The SOS statement read: “As concerned citizens, we demand an end to the destructive policies and rhetoric that have eroded confidence in our public schools, demoralized teachers, and reduced the education of too many of our children to nothing more than test preparation.”

Local school officials didn’t comment by deadline. But media reports show that The Broad Foundation has given $3.3 million to Charlotte-Mecklenburg Schools in recent years mostly to help the district crunch data and test kids. Similarly in 2008, CMS received a $1.4 million investment from the Bill and Melinda Gates Foundation to train teachers and administrators to use test scores and grades to develop effective approaches to ensure each child graduates on time prepared for college, work, and life.

School board member Richard McElrath said that he is not in favor of either of these foundations driving public school policy. 

“I’m not in favor of The Broad as a liaison. I’m not in favor of what I understand they do,” he said. “I disagree with what Mr. Gates does and his approach. It’s a businesslike approach to education, and I’m not sure when you’re dealing with children you need to use a business model.”

Representatives of the education foundations could not be reached for comment.

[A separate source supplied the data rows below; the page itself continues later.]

Si 2.868 5.454 7.537
Si 5.538 8.198 7.526
Si 11.001 8.159 7.531
Si 2.842 10.879 7.534
Si 8.293 10.891 7.544
Si 11.012 2.733 7.552
Si 4.188 1.385 8.869
Si 9.637 1.375 8.915
Si 1.512 4.076 8.89
Si 6.948 4.088 8.9
Si 4.202 6.835 8.91
Si 9.651 6.793 8.88
Si 1.474 9.52 8.889
Si 6.913 9.54 8.892
Si 8.294 8.166 10.217
Si 2.883 2.745 10.266
Si 8.298 2.75 10.293
Ge 5.571 5.444 10.291
Ge 11.003 5.408 10.272
Si 2.848 8.205 10.276
Ge 5.524 10.914 10.271
Ge 10.994 10.867 10.297
Si 9.594 9.477 11.645
Ge 1.535 1.378 11.679
Ge 6.89 1.42 11.705
Si 4.217 4.073 11.695
Si 9.655 4.067 11.706
Ge 1.512 6.796 11.676
Ge 6.976 6.837 11.697
Si 4.164 9.571 11.684
Si 11.04 2.723 13.05
Si 10.936 8.109 13.009
Si 5.556 8.24 13
Si 8.222 10.827 12.987
Si 2.911 5.437 13.071
Si 8.335 5.436 13.098
Si 2.859 10.91 13.136
Si 5.535 2.788 13.164
Si 9.606 1.292 14.251
Si 1.421 9.435 14.318
Si 1.555 4.061 14.412
Si 4.269 6.89 14.376
Si 6.879 9.532 14.432
Si 6.976 4.14 14.506
Si 9.647 6.805 14.501
Si 4.183 1.424 14.564
Si 10.897 10.756 15.588
Si 8.375 2.656 15.702
Si 2.81 8.166 15.706
Ge 11.091 5.417 15.82
Ge 5.769 5.744 15.848
Si 8.273 8.224 15.806
Ge 5.58 10.924 15.908
Si 3.024 2.976 15.952
O 1.071 0.898 16.294
Si 10.076 3.623 16.984
Si 4.208 4.605 17.091
Si 1.817 6.582 17.124
Si 3.96 9.622 17.103
Si 9.419 9.762 17.1
Si 7.3 1.169 17.155
Si 0.807 2.009 17.447
O 2.315 2.627 17.451
Ge 6.939 7.189 17.503
O 3.028 5.611 17.653
O 8.369 10.912 17.652
H 3.026 10.55 17.8
H 9.642 3.992 18.343
O 5.016 3.985 18.361
O 1.108 7.227 18.439
O 9.994 8.976 18.423
O 6.803 2.018 18.457
Si 5.349 8.582 18.621
O 11.193 1.206 18.762
Si 6.323 3.417 19.115
O 7.55 4.485 19.149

But CMS school board Chair Eric Davis said that he appreciates the money that these foundations have given to the school district especially in these tough economic times, and that a business approach isn’t necessarily a bad thing.

“An emphasis on performance, an emphasis on academic achievement of students, structure and efficiency those are tenets I think are incredibly effective tools to improve public education,” he said.